Requirement:
Would you output the entries below only from the line containing "0.329 states/eV per atom" through the line containing "Within CHGNet 0.3.0", exactly as they stand and with both ends included?

***

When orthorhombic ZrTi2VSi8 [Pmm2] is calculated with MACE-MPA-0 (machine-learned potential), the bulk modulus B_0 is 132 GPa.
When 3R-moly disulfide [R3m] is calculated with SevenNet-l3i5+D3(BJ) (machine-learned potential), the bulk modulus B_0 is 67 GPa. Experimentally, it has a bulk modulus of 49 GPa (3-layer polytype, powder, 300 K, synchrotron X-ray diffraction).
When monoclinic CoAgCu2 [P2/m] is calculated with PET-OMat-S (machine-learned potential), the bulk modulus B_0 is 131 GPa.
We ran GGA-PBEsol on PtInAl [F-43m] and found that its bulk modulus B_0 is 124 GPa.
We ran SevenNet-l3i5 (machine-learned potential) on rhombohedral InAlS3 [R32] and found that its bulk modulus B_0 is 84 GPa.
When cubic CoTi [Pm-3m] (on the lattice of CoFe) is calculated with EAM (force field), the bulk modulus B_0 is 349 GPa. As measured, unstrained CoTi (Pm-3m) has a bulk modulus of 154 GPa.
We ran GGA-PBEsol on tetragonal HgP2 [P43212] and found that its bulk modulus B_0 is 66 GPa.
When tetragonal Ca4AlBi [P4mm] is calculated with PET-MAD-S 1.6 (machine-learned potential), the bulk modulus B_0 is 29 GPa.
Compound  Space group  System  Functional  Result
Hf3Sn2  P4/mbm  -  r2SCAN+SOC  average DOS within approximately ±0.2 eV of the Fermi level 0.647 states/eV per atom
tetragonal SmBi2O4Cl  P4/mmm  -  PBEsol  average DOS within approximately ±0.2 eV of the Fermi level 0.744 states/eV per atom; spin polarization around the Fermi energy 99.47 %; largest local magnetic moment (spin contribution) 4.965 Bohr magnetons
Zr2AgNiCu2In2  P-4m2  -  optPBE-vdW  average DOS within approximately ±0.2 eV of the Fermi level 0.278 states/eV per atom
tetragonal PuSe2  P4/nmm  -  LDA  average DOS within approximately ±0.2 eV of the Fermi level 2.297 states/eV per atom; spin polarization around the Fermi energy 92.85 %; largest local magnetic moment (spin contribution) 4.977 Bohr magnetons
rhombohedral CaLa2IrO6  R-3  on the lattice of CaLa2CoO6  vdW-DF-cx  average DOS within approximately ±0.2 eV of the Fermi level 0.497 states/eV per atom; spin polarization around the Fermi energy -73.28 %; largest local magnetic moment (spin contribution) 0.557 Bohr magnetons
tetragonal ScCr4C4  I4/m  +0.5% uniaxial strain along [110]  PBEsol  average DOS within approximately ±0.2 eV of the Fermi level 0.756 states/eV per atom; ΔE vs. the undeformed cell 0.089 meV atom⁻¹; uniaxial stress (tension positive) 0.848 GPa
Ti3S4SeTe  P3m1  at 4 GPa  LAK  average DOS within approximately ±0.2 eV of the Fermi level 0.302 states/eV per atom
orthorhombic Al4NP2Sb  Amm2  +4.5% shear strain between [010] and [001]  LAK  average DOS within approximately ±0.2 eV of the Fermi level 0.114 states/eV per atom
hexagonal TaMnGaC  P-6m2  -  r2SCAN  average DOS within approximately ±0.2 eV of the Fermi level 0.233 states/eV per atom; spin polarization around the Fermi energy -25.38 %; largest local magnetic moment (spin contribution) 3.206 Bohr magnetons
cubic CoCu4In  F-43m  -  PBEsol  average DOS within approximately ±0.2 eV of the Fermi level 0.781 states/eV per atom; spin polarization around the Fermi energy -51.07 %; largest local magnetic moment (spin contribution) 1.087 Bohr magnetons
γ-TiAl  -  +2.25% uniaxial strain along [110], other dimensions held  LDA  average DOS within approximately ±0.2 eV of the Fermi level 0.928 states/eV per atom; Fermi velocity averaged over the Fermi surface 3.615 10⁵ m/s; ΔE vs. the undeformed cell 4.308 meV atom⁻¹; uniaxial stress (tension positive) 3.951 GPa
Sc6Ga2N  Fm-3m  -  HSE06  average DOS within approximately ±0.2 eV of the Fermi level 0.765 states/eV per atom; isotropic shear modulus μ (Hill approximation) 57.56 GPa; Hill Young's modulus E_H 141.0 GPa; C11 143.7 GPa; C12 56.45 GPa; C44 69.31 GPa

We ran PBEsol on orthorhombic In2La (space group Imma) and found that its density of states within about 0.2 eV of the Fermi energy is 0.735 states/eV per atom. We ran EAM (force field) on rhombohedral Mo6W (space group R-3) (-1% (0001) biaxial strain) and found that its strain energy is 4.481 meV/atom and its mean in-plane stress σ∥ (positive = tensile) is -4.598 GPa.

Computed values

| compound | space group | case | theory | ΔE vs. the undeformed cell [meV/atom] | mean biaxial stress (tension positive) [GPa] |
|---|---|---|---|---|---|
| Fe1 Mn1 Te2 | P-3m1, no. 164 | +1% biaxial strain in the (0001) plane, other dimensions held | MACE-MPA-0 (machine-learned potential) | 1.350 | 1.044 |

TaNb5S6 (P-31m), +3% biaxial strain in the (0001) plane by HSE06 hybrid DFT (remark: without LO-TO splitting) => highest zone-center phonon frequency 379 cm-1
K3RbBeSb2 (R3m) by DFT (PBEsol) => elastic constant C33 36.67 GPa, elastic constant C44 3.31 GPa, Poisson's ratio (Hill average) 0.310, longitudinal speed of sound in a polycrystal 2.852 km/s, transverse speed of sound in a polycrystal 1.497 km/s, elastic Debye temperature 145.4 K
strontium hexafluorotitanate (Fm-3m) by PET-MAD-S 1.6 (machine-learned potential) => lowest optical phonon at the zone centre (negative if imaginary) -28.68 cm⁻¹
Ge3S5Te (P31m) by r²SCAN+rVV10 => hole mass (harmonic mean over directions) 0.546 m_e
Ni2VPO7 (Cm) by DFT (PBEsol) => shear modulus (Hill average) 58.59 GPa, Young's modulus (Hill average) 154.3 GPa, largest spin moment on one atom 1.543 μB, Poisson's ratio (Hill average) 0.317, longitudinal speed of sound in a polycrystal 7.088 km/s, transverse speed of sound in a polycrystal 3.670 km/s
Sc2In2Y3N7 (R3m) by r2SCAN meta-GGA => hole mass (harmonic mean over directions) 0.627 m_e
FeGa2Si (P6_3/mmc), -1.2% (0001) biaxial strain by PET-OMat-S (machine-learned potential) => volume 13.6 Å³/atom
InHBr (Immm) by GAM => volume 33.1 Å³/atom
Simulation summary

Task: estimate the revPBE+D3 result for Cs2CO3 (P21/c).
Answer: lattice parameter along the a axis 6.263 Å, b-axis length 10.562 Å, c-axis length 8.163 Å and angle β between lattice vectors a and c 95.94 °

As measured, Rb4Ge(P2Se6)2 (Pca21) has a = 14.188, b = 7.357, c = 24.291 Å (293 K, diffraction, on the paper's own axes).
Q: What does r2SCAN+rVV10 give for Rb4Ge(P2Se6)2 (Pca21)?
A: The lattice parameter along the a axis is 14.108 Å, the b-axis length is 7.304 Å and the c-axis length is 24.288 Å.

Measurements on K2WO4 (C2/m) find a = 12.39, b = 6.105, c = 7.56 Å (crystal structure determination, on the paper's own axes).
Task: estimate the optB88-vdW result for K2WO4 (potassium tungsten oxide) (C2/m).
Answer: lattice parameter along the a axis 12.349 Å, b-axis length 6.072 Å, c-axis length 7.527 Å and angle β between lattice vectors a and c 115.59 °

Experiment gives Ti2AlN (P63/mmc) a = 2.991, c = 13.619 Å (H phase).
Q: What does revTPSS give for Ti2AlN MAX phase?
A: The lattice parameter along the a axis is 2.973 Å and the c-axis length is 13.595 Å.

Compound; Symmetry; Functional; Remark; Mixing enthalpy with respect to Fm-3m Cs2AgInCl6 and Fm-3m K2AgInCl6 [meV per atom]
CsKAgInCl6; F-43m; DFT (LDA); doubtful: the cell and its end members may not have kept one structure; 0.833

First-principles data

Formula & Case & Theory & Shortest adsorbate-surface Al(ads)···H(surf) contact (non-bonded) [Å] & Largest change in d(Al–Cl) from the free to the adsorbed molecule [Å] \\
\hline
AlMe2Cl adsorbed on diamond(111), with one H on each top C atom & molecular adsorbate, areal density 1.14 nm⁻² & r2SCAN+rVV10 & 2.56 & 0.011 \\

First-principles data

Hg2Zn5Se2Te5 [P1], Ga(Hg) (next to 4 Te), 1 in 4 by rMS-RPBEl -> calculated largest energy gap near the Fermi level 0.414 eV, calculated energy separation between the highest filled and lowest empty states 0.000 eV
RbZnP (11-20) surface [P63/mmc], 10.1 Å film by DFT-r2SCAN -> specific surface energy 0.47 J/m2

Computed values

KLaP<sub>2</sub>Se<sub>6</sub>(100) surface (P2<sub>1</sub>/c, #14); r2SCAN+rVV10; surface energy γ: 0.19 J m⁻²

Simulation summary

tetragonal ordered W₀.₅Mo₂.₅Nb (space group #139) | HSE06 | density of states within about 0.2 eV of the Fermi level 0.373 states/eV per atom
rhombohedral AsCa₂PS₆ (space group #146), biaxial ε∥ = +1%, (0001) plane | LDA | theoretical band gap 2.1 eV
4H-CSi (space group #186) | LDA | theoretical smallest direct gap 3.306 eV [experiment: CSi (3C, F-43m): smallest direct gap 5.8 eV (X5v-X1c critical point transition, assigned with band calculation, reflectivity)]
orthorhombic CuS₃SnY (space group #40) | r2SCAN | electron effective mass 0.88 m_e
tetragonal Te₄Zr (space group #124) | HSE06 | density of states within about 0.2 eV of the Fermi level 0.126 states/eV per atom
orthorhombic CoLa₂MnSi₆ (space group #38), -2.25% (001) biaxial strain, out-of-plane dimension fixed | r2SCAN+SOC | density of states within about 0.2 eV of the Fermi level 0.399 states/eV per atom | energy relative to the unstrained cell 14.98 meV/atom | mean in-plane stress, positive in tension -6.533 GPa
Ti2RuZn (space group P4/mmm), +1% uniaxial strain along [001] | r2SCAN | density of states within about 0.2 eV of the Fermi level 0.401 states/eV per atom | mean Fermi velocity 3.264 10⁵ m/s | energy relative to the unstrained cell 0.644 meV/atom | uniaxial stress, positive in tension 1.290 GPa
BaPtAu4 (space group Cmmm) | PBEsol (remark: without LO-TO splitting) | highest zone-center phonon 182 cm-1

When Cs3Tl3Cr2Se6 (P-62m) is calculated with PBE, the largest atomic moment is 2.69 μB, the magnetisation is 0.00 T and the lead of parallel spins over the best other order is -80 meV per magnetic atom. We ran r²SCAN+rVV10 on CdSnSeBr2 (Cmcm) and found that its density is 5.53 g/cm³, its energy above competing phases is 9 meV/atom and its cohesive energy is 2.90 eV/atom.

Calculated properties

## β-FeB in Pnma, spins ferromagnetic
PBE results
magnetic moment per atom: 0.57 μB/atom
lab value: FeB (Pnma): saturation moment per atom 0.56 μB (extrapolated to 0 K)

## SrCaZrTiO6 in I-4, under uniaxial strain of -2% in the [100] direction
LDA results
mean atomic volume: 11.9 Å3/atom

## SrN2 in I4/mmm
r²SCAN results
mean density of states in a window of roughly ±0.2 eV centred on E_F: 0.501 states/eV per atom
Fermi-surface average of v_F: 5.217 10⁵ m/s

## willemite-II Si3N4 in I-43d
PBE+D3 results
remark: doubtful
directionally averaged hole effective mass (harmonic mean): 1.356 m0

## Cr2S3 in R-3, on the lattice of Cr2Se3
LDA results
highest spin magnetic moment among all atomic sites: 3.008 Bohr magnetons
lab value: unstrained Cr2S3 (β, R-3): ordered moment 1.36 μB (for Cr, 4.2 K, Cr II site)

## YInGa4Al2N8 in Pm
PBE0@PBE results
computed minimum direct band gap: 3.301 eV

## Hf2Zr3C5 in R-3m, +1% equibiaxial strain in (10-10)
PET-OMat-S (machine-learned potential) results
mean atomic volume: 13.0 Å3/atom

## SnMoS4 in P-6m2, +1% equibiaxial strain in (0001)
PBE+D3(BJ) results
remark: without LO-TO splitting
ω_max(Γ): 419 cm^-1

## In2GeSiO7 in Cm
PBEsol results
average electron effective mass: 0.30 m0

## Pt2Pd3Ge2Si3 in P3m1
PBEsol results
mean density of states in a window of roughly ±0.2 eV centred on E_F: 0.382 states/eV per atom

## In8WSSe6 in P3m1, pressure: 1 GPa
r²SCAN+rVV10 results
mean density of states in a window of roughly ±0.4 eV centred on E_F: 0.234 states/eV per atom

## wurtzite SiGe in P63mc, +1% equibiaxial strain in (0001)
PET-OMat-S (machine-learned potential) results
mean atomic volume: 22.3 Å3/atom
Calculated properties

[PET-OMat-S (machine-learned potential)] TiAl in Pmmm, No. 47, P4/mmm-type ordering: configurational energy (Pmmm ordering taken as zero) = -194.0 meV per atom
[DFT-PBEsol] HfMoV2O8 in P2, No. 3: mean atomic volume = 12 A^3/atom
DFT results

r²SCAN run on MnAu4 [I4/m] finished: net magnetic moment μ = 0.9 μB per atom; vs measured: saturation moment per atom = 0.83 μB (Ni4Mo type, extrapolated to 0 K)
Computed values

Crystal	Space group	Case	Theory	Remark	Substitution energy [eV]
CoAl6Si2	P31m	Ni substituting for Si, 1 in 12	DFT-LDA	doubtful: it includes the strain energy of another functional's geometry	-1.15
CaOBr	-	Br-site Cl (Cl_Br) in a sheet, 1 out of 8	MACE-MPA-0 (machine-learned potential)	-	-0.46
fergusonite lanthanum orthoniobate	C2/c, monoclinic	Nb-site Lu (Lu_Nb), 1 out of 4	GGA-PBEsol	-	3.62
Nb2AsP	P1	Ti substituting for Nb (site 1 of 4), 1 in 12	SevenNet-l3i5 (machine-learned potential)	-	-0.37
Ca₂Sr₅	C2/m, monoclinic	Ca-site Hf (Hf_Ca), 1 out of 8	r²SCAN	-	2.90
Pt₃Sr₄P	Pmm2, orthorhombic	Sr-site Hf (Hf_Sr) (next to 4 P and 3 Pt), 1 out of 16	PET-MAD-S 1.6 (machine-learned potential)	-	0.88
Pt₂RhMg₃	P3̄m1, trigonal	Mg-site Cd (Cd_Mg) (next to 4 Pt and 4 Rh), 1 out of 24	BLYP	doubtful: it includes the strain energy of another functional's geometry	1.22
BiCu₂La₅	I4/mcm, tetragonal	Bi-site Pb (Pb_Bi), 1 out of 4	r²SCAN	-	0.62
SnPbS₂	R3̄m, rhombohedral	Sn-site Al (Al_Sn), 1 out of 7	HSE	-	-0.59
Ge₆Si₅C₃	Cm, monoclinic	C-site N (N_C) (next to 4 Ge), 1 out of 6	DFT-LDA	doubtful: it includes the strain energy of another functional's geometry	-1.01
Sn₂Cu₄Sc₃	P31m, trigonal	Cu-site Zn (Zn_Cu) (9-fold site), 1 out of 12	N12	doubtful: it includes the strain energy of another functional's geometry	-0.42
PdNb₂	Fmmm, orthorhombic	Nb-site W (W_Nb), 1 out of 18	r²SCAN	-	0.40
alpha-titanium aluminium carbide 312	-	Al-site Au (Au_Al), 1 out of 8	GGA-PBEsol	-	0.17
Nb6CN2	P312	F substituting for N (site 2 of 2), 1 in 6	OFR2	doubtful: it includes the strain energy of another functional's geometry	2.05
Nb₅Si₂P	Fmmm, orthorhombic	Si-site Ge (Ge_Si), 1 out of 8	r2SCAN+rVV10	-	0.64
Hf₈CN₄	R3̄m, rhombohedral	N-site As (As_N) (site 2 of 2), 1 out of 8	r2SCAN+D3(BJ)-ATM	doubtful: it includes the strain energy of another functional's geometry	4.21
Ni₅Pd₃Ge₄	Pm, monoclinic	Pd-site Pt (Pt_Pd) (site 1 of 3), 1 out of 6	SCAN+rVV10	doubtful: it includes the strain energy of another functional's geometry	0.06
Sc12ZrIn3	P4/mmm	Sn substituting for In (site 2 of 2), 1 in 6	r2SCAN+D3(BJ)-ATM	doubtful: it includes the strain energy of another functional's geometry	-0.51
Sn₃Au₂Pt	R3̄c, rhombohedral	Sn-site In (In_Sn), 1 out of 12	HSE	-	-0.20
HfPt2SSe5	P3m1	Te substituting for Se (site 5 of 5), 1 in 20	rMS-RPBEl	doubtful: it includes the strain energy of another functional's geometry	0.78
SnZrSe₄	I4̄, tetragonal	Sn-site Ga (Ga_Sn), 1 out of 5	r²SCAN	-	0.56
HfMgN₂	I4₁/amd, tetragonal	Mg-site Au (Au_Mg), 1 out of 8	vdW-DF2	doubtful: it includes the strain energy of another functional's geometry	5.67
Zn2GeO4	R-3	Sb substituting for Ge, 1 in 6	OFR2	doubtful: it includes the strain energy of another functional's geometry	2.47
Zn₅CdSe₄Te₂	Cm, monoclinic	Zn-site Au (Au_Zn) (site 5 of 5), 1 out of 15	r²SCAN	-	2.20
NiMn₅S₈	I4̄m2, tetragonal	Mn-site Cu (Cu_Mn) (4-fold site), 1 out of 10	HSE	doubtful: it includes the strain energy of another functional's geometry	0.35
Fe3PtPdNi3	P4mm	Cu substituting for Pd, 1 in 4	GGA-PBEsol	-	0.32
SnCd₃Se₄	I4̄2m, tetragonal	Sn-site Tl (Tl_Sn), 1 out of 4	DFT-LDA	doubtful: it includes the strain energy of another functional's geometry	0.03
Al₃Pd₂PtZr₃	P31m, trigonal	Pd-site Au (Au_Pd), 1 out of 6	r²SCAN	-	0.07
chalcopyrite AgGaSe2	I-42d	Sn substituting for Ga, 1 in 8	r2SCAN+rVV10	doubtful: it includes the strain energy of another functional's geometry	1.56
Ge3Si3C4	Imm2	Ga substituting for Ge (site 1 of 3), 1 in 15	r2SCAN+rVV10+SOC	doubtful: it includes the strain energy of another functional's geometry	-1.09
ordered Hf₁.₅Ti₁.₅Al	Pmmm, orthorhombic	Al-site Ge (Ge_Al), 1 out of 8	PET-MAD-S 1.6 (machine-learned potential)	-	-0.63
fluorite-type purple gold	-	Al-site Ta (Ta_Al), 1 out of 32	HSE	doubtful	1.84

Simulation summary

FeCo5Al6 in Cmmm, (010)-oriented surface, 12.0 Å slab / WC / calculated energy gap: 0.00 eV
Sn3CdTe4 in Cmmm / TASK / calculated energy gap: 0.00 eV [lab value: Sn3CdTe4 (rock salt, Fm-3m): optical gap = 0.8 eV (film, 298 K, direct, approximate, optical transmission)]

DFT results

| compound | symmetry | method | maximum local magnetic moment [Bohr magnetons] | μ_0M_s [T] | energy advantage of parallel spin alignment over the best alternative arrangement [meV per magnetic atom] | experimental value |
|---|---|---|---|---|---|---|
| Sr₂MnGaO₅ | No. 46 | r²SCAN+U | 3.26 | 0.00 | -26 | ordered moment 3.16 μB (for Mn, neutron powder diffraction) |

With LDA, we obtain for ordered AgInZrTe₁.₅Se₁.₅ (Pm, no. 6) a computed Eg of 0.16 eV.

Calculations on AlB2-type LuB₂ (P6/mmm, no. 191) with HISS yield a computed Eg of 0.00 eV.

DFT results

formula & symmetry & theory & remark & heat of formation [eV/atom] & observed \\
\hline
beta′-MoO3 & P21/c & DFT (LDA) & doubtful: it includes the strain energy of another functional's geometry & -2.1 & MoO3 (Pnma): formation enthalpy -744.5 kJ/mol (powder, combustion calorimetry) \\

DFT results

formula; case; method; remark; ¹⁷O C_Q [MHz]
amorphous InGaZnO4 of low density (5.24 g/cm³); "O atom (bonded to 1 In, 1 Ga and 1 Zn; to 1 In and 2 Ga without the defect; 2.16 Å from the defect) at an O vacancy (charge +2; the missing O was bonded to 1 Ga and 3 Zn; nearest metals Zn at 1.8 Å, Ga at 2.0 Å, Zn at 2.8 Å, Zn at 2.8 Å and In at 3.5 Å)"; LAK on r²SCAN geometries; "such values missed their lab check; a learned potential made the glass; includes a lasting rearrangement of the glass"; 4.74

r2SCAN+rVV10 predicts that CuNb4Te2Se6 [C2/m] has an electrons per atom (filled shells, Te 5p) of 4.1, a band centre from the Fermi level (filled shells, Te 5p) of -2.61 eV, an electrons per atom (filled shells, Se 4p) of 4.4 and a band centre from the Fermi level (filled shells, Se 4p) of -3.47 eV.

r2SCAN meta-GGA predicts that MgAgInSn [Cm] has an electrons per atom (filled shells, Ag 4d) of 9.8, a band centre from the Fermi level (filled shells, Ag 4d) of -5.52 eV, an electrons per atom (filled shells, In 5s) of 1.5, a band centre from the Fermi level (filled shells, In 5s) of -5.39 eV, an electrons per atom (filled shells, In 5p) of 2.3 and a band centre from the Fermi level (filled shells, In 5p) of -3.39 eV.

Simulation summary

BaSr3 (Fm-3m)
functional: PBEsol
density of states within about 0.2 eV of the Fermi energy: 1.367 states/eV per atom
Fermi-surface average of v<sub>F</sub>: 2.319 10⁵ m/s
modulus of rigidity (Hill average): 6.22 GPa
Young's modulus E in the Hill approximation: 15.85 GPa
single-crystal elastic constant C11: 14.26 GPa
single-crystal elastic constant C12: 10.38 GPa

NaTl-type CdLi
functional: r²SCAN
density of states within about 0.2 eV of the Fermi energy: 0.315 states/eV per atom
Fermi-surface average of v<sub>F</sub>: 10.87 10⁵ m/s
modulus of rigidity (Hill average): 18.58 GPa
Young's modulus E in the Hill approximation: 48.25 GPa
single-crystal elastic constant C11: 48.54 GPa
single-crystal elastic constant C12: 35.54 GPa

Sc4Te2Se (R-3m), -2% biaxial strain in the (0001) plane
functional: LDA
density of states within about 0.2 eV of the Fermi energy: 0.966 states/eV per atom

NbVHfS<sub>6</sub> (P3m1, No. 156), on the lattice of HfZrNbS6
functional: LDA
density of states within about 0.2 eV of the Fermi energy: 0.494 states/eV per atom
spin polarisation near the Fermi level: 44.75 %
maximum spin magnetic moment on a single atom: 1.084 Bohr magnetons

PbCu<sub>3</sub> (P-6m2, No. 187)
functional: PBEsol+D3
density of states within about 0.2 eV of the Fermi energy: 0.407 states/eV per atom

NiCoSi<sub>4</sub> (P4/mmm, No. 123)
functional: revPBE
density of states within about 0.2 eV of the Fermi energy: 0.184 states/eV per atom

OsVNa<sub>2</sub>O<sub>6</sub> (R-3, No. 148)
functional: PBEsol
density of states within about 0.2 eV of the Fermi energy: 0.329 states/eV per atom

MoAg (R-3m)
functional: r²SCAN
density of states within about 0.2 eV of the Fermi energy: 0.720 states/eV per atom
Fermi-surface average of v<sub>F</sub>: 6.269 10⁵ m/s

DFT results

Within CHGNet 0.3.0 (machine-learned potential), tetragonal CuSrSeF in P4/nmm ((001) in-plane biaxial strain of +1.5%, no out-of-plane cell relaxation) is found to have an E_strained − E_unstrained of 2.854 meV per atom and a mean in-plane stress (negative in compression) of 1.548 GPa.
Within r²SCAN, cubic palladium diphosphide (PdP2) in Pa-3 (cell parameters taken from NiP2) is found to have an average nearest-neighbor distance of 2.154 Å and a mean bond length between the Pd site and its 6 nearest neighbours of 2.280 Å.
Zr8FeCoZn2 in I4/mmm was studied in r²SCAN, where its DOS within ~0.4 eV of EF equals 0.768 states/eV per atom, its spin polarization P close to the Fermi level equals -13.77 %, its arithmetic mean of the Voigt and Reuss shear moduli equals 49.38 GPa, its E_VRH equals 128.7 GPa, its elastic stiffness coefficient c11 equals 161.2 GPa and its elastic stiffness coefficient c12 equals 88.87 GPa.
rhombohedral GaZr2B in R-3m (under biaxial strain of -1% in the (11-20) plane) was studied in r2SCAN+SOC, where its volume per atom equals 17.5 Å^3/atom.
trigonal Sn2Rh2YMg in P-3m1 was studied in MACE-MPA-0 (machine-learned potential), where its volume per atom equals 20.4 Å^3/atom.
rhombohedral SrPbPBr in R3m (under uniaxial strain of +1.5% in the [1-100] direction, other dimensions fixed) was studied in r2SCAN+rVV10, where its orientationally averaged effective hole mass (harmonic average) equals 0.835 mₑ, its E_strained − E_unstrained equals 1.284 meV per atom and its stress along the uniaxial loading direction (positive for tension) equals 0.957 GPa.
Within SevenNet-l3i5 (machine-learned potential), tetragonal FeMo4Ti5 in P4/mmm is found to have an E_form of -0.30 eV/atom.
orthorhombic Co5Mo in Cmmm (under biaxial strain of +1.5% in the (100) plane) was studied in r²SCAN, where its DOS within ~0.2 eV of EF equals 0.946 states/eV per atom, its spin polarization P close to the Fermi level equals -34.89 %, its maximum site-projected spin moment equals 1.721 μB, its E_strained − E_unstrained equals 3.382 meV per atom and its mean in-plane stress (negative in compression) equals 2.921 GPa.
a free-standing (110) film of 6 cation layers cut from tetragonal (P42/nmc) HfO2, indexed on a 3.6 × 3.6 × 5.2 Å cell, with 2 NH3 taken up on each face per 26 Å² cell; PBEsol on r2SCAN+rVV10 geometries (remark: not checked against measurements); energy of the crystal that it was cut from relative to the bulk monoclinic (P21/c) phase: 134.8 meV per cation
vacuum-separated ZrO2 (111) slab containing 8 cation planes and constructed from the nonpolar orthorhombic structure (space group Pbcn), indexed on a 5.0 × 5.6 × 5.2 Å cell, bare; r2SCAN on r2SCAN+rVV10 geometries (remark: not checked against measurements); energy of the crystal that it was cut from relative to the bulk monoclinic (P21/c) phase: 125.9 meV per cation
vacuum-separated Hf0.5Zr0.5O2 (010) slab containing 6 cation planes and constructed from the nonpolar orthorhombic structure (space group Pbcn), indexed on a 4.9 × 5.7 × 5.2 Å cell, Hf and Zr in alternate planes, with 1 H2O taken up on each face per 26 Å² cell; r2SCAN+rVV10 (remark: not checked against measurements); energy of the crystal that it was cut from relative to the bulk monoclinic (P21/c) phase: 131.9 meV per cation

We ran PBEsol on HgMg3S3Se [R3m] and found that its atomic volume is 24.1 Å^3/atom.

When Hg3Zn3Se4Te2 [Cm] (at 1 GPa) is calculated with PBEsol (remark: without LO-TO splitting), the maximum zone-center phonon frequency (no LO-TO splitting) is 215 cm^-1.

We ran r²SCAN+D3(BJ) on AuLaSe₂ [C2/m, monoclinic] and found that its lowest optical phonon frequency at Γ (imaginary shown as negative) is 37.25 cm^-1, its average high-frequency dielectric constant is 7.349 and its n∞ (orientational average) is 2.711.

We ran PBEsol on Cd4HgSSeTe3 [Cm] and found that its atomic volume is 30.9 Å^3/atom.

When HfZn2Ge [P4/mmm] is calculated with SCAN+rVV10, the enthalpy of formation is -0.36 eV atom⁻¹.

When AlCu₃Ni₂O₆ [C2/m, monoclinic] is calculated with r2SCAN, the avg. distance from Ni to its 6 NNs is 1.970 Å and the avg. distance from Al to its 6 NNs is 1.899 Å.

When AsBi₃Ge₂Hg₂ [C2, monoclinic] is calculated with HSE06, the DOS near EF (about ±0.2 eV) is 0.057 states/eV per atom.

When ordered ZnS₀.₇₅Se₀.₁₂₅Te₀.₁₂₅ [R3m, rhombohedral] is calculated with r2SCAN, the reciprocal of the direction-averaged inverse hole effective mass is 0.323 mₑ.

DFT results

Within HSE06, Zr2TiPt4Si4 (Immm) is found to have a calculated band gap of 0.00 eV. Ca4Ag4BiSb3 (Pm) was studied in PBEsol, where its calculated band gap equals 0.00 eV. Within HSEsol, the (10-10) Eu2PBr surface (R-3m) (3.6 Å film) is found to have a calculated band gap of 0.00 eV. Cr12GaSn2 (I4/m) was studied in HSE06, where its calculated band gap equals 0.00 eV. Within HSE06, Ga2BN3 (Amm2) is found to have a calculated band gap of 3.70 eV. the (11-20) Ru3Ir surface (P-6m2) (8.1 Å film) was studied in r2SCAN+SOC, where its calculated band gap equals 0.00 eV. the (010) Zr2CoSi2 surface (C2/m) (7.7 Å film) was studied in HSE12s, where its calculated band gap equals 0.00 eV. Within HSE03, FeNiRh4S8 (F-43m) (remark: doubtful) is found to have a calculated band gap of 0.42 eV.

***

Task output:
density of states within about 0.2 eV of the Fermi energy: 0.329 states/eV per atom

MoAg (R-3m)
functional: r²SCAN
density of states within about 0.2 eV of the Fermi energy: 0.720 states/eV per atom
Fermi-surface average of v<sub>F</sub>: 6.269 10⁵ m/s

DFT results

Within CHGNet 0.3.0 (machine-learned potential), tetragonal CuSrSeF in P4/nmm ((001) in-plane biaxial strain of +1.5%, no out-of-plane cell relaxation) is found to have an E_strained − E_unstrained of 2.854 meV per atom and a mean in-plane stress (negative in compression) of 1.548 GPa.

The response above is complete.